Effa Manley, a beautiful, very light-skinned woman whose husband (the local numbers boss) owned the Newark Eagles, would always be bitter over the way Rickey simply dismissed the issue of prior claims to players he signed out of the Negro leagues, yet the feelings of the Manleys and most other black owners were ambivalent. Obviously they wanted to field the best clubs they could; they hoped to be paid for whatever talent they lost and feared that the passing of Jim Crow would doom black professional baseball; yet by and large they supported the sport’s integration and rooted for Robinson and the others who broke the color line.
In 1946 times were still good for black baseball. Crowds for regularly scheduled league games were bigger than ever; the East-West Game in Chicago drew more than forty-five thousand. Satchel Paige was barnstorming with his own team, but Josh Gibson and Buck Leonard were still pounding the ball for the Homestead Grays and an abundance of younger stars—Monte Irvin and Larry Doby with Newark, Sam Jethroe with Cleveland, Artie Wilson with Birmingham—were back from military service. In that fall’s Negro World Series, Irvin and Doby led Newark to victory over Kansas City in seven games, the first of which took place at the Polo Grounds in New York.
The following January, commissioner Chandler presided at a meeting in New York at which the major-league clubs voted 15–1 against adding black players to their rosters, with Rickey the only dissenter. Having arranged the purchase of the Yankees by Del Webb and Dan Topping and having himself gained the presidency of the franchise, Larry MacPhail was more influential than ever in baseball affairs. Professing pious concern over the welfare of the Negro leagues, MacPhail led the opposition to racial integration, with active support from Tom Yawkey of the Red Sox, Sam Breadon of the Cardinals, and Phil Wrigley of the Cubs. Chandler’s stance was one of official neutrality, while he privately assured Rickey that he wouldn’t interfere in whatever plans Brooklyn had for Robinson.
In 1947 both the Dodgers and Montreal trained in Havana, mainly to avoid the housing and other difficulties Robinson and his new wife had encountered in Florida a year earlier. Officially, Robinson remained with Montreal until April 10, when the Dodgers, as long expected, announced his addition to their roster. A half-dozen or so southern-born Brooklyn players immediately tried to persuade their teammates to refuse to play, but stern lectures by Rickey and a barrage of profane threats from manager Leo Durocher, along with the refusal of Kentuckian Pee Wee Reese and other team leaders to join the dissidents, quickly stifled the would-be mutiny.

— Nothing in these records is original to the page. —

Experiment gives PtAl2 (Fm-3m) a formation enthalpy of -252 kJ/mol (quoted from the de Boer and Pretorius compilations). GGA-PBEsol gives CaF2-type platinum dialuminide an energy of formation of -0.88 eV/atom. PET-OMAD-S (machine-learned potential) predicts that chalcopyrite magnesium germanium diarsenide has a bulk modulus of 55 GPa. r²SCAN gives FeNiO₄Zn (space group #74) a density of states within about 0.4 eV of the Fermi level of 0.375 states/eV per atom, a spin polarisation near the Fermi level of -15.56 % and a largest spin moment on one atom of 2.625 μB. GGA-PBEsol predicts that Hf₄MoSi₆Ta₅ (space group #143) has a density of 11.87 g/cm³, a mean distance to the nearest neighbour of 2.623 Å, a lattice constant a of 7.617 Å, a lattice constant c of 5.246 Å and a mean distance from the Mo site to its 8 nearest neighbours of 2.646 Å. rev-vdW-DF2 gives BiSbS3 (space group P3m1) an energy of formation of -0.40 eV/atom. LDA predicts that As₂Ga₃P (space group #119) (on the lattice of Al3PAs2) has a calculated band gap of 0.76 eV. GGA-PBEsol gives Cu₃InO₂ (space group #51) a volume of 15.2 Å³/atom. PBEsol+D3 predicts that PbHgI4 (space group P3m1) has a hole mass (harmonic mean over directions) of 0.717 m_e. LAK predicts that Mo₄S₃Se₅ (space group #8) (-1% uniaxial strain along [010]) has a hole mass (harmonic mean over directions) of 0.867 m_e. optB88-vdW predicts that Au₃Ge₄PdSr₂ (space group #24) (remark: doubtful: it includes the strain energy of another functional's geometry) has an energy of formation of -0.53 eV/atom. Experimentally, unstrained GaNbO4 (C2) has a volume of 12.59 Å³/atom (diffraction). PET-OMat-S+D3(BJ) (machine-learned potential) gives gallium orthoniobate (space group #65) (+0.5% biaxial strain in the (001) plane) a volume of 11.3 Å³/atom. SCAN predicts that GaBNSb (space group Pmm2) (at 6 GPa) has a density of states within about 0.2 eV of the Fermi level of 0.236 states/eV per atom. GGA-PBEsol predicts that Cl₆K₃La (space group #225) has an energy of formation of -2.08 eV/atom. GGA-PBEsol gives Ni₂SnW (space group #225) (on the lattice of Ni2MnSn) a density of states within about 0.2 eV of the Fermi level of 1.056 states/eV per atom, a mean Fermi velocity of 2.871 10⁵ m/s and a largest spin moment on one atom of 0.000 μB. rev-vdW-DF2 predicts that AlBN₂ (space group #59) has a volume of 9.5 Å³/atom. GGA-PBEsol predicts that Sb₂Se₃V₃ (space group #189) (+2.4% uniaxial strain along [0001]) has a density of states within about 0.2 eV of the Fermi level of 0.789 states/eV per atom, a spin polarisation near the Fermi level of 56.15 %, a largest spin moment on one atom of 1.211 μB, an energy relative to the unstrained cell of 2.278 meV/atom and a uniaxial stress, positive in tension of 1.530 GPa. LDA predicts that δ1-molybdenum mononitride has a density of states within about 0.2 eV of the Fermi level of 0.517 states/eV per atom, a mean Fermi velocity of 6.524 10⁵ m/s and an energy relative to the P63/mmc structure of 93.49 meV/atom. GGA-PBEsol gives GeRu₄Si₃ (space group #146) (+1.5% uniaxial strain along [0001]) a volume of 13.3 Å³/atom. GGA-PBEsol predicts that a 2D sheet of GaInSe₂ (remark: doubtful) has an electron affinity of 4.20 eV. PET-OMat-S (machine-learned potential) gives CdMg₄O₅ (space group #119) (+1.6% biaxial strain in the (001) plane, other dimensions held) an energy relative to the unstrained cell of 4.664 meV/atom and a mean in-plane stress, positive in tension of 3.442 GPa. As measured, unstrained FeS2 (Pnnm) has a volume of 13.61 Å³/atom (diffraction). r²SCAN gives orthorhombic ferrous disulfide (+1.6% uniaxial strain along [001]) a volume of 13.6 Å³/atom. GGA-PBE predicts that OsP₄W (space group #8) has a mean distance from the Os site to its 7 nearest neighbours of 2.462 Å. PET-OMat-S (machine-learned potential) predicts that Ge₃N₈Si₃ (space group #5) has a lowest optical phonon at the zone centre (negative if imaginary) of 180.6 cm⁻¹. In experiments on unstrained AlLaO3 (perovskite, R-3c), the band gap is 5.6 eV. GW (G0W0 from PBE) gives cubic AlLaO₃ (space group #221) (+1% uniaxial strain along [110]) a calculated band gap of 4.62 eV. PET-OMAD-S (machine-learned potential) gives Al₂As₂InP (space group #156) a volume of 23.7 Å³/atom. GGA-PBE predicts that O₇ScSi₂Y (space group #5) has a volume of 12.5 Å³/atom. rVV10 predicts that Sr2SnGeF8 (space group P4mm) (on the lattice of Ba2SnGeF8) has a hole mass (harmonic mean over directions) of 3.880 m_e. Experimentally, unstrained ZrO2 (phase not stated) has a static permittivity of 25. GGA-PBEsol predicts that anatase-type zirconium(IV) oxide (-3% biaxial strain in the (110) plane) has a static permittivity of 15.7. GGA-PBE predicts that Si₄TaTiZr₂ (space group #25) (+2.4% uniaxial strain along [010], other dimensions held) has a mean distance to the nearest neighbour of 2.668 Å, a shortest distance from Si to its first shell of neighbours of 2.618 Å and a longest distance from Si to its first shell of neighbours of 3.122 Å. LDA predicts that epsilon-Ti2N (space group P42/mnm) (-2.4% biaxial strain in the (001) plane, other dimensions held) has a density of states within about 0.2 eV of the Fermi level of 0.469 states/eV per atom, an energy relative to the unstrained cell of 26.14 meV/atom and a mean in-plane stress, positive in tension of -15.29 GPa. GGA-PBEsol predicts that GeO₈Si₃ (space group #149) has a volume of 16.2 Å³/atom. PBE+U gives Cu₂F₈Mn (space group #14) a largest spin moment on one atom of 3.210 μB.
With DFT-r2SCAN, we obtain for ordered Ge0.25Si0.75O2 (C2/m) a calculated smallest direct gap of 4.901 eV.

Calculations on LiScO2 (P3m1) (on the lattice of LiAlO2) with SCAN yield a calculated smallest direct gap of 4.261 eV.

Calculations on BiScAl2O6 (I-42m) with PBEsol0 yield a calculated smallest direct gap of 4.439 eV.

With DFT-PBE, we obtain for InSc3N4 (I4/mmm) (on the lattice of YSc3N4) a calculated smallest direct gap of 0.713 eV.

With r2SCANh, we obtain for SrZrO2Se (P4/mmm) a calculated smallest direct gap of 3.382 eV.

With PBE0@PBE, we obtain for cubic perovskite YAlO3 a calculated smallest direct gap of 6.058 eV.

Calculations on rock-salt LiH with DFT (LDA) yield a calculated smallest direct gap of 2.529 eV.

With DFT-PBE, we obtain for Sc2InN3 (I4/mmm) (-1.5% uniaxial strain along [001]) a calculated smallest direct gap of 0.578 eV.

With HSEsol, we obtain for In6WO12 (R-3) a calculated smallest direct gap of 3.616 eV.

Calculations on CdSiS2 (P-6m2) with r2SCAN+rVV10 (remark: doubtful: the gap is so narrow that the bands may be crossed or inverted) yield a calculated smallest direct gap of 0.369 eV.

With AM05, we obtain for YLuSi2O7 (C2/m) a calculated smallest direct gap of 4.856 eV.

With PBE0, we obtain for ordered Ge0.5Si0.5O2 (I-4) a calculated smallest direct gap of 7.376 eV.

Calculations on orthorhombic BaI2 (Pnma) with HSE06@PBE yield a calculated smallest direct gap of 4.166 eV.

Calculations on CuPt-type In0.5Ga0.5P (+1.5% biaxial strain in the (0001) plane) with HSE06@PBE yield a calculated smallest direct gap of 1.088 eV. In the lab, unstrained In0.5Ga0.5P (CuPt-ordered, R3m) shows a band gap of 1.85 eV (298 K, ordered alloy, smallest gap observed).

Calculations on Cd3S2Se (P3m1) (-3% biaxial strain in the (10-10) plane) with PBE0@PBE yield a calculated smallest direct gap of 2.367 eV.

Calculations on LaAl3O6 (P3m1) with DFT-HSE06 yield a calculated smallest direct gap of 3.927 eV.

With HSE06@PBE, we obtain for SrSn6N8 (Imm2) a calculated smallest direct gap of 2.760 eV.

Calculations on PbSiC2 (P3m1) (-1% biaxial strain in the (0001) plane) with DFT-r2SCAN yield a calculated smallest direct gap of 0.721 eV.

Calculations on scheelite-type HfSiO4 (I41/a) with PBE0@PBE yield a calculated smallest direct gap of 7.776 eV.

Calculations on Sr2TiSnO6 (P4/mmm) with HSE06+D3(BJ)-ATM yield a calculated smallest direct gap of 3.883 eV.

Calculations on 2H-SiC with GW (G0W0 from PBE) yield a calculated smallest direct gap of 4.920 eV. Measurements on SiC (cubic, F-43m) find a smallest direct gap of 6.0 eV (300 K).

With DFT-HSE06, we obtain for Pb3ZrTi2O9 (Pmm2) (+3% biaxial strain in the (100) plane) a calculated smallest direct gap of 3.570 eV.

Calculations on WSe3 (P4/ncc) with DFT-r2SCAN yield a calculated smallest direct gap of 0.694 eV.

With DFT-PBE, we obtain for brookite TiO2 (Pbca) (-4.5% biaxial strain in the (001) plane) a calculated smallest direct gap of 2.267 eV. Experimentally, unstrained TiO2 (brookite, Pbca) has a band gap of 3.12 eV.

With DFT (LDA), we obtain for In8SeS7 (P3m1) (at 0.5 GPa) a calculated smallest direct gap of 0.610 eV.

Calculations on ordered LiTa0.5Nb0.5S3 (R3) (-1% biaxial strain in the (0001) plane) with HSE06@PBE yield a calculated smallest direct gap of 1.785 eV.

Calculations on Cd4Zn4S7Se (P3m1) with r2SCAN+D3(BJ) yield a calculated smallest direct gap of 1.754 eV.

Calculations on Na3AsS4 (P-421c) (+2.4% biaxial strain in the (100) plane) with HSE06@PBE yield a calculated smallest direct gap of 2.581 eV.

Calculations on cubic GeTe (Fm-3m) with DFT-PBE yield a calculated smallest direct gap of 0.291 eV.

Calculations on ordered BeSe0.75S0.25 (P-43m) (-3% biaxial strain in the (111) plane, other dimensions held) with GW (G0W0 from PBE) yield a calculated smallest direct gap of 3.414 eV.

With HSEsol, we obtain for Ga3PAsSb (Cm) a calculated smallest direct gap of 0.862 eV.

Calculations on a 2D sheet of HfSTe (+0.75% biaxial strain in its plane) with HSE06@PBE yield a calculated smallest direct gap of 1.450 eV.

That was Durocher’s last significant action as Brooklyn manager for 1947. A few days later he received notification from Chandler that he was suspended for the season for “conduct detrimental to baseball.” As Chandler saw things, Durocher’s life-style—especially his friendship with the movie actor George Raft and other big-time gamblers and his gossip-enshrouded marriage to the lately divorced actress Laraine Day—damaged the sport’s image. In retrospect, Durocher appears as considerably less a sinner than a number of others before and after him who escaped chastisement, but most people at the time seemed to share Chandler’s conviction that Durocher’s off-the-field activities diminished the National Pastime’s moral stature.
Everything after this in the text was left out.